The second is the changing nature of media coverage about the death penalty. As documented by the political scientists Frank Baumgartner, Suzanna De Boef, and Amber Boydstun in The Decline of the Death Penalty and the Discovery of Innocence, media coverage of the death penalty shifted to focus on the problems in capital trials, the administration of the death penalty, other flaws in the system, and so on. This included coverage of cases where new evidence exonerated someone who had been sentenced to die. As the “innocence frame” became more prominent, media coverage became less favorable to the death penalty overall.
Based on these authors’ analysis of public opinion from 1976 to 2006, this shift in media coverage was also related to declining support for the death penalty, even after accounting for the murder rate. The apparent impact of the innocence frame is also visible in the increasing percentage of Americans who believe the death penalty is applied unfairly.
This decline in support for the death penalty isn’t uniform, however. It depends crucially on partisanship. Here, for example, is the trend in support for the death penalty in the General Social Survey, which asks a question similar to Gallup’s.
The decline in support is much larger among Democrats and independents than among Republicans.
Moreover, these trends have reduced racial divisions within the Democratic Party. The death penalty used to divide white Democrats from Black Democrats, but that’s no longer true. Today, equally sized majorities of both groups oppose the death penalty.
Black Americans who identify as independent or Republican are even more liberal than their white counterparts. For example, in the 2021-22 surveys, 68% of white independents supported the death penalty compared to 43% of Black independents. The small number of Black Republicans was much more opposed to the death penalty than white Republicans (61% vs. 82%).

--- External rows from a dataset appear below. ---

Task: estimate the GGA-PBEsol result for monoclinic Fe$_2$MnSiGe in P2/m.
Answer: formation enthalpy -0.25 eV/atom

Task: estimate the MACE-MPA-0 (machine-learned potential) result for MoWAl6 in C2/m (remark: doubtful: it relaxed to a cell whose proportions differ from the given one's by over 8%).
Answer: formation enthalpy -0.25 eV/atom

Q: What does SG4 give for orthorhombic PtNb$_2$Ta$_3$ in Cmmm (remark: doubtful: it includes the strain energy of another functional's geometry)?
A: The formation enthalpy is -0.26 eV/atom.

Q: What does WC give for cubic ZnCo$_2$Fe in Fm-3m (remark: doubtful: it includes the strain energy of another functional's geometry)?
A: The formation enthalpy is -0.04 eV/atom.

Q: What does HSE give for orthorhombic VWNb$_2$O$_8$ in Cmmm (remark: not the ground state; doubtful: it includes the strain energy of another functional's geometry)?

It’s worth keeping this fact in mind, since much attention has been paid to whether white Democrats are to the left of Democrats in other racial groups on criminal justice issues. That may be true for some issues but it is not true for capital punishment.
This change in public opinion arguably has consequences for policy. Enns shows that trends in the public’s punitiveness are related to the incarceration rate. Similarly, Baumgartner and colleagues show that trends in support for the death penalty are related to the number of death sentences. Thus, the drop in support may help explain why the number of death sentences and executions in the U.S. has fallen.
Of course, the trends in public opinion haven’t somehow “resolved” the politics of the death penalty. Politicians like Donald Trump are calling for its expansion, after all. But it is striking that despite the recent (although temporary) increase in murder, there is no greater public appetite for executing convicted murderers.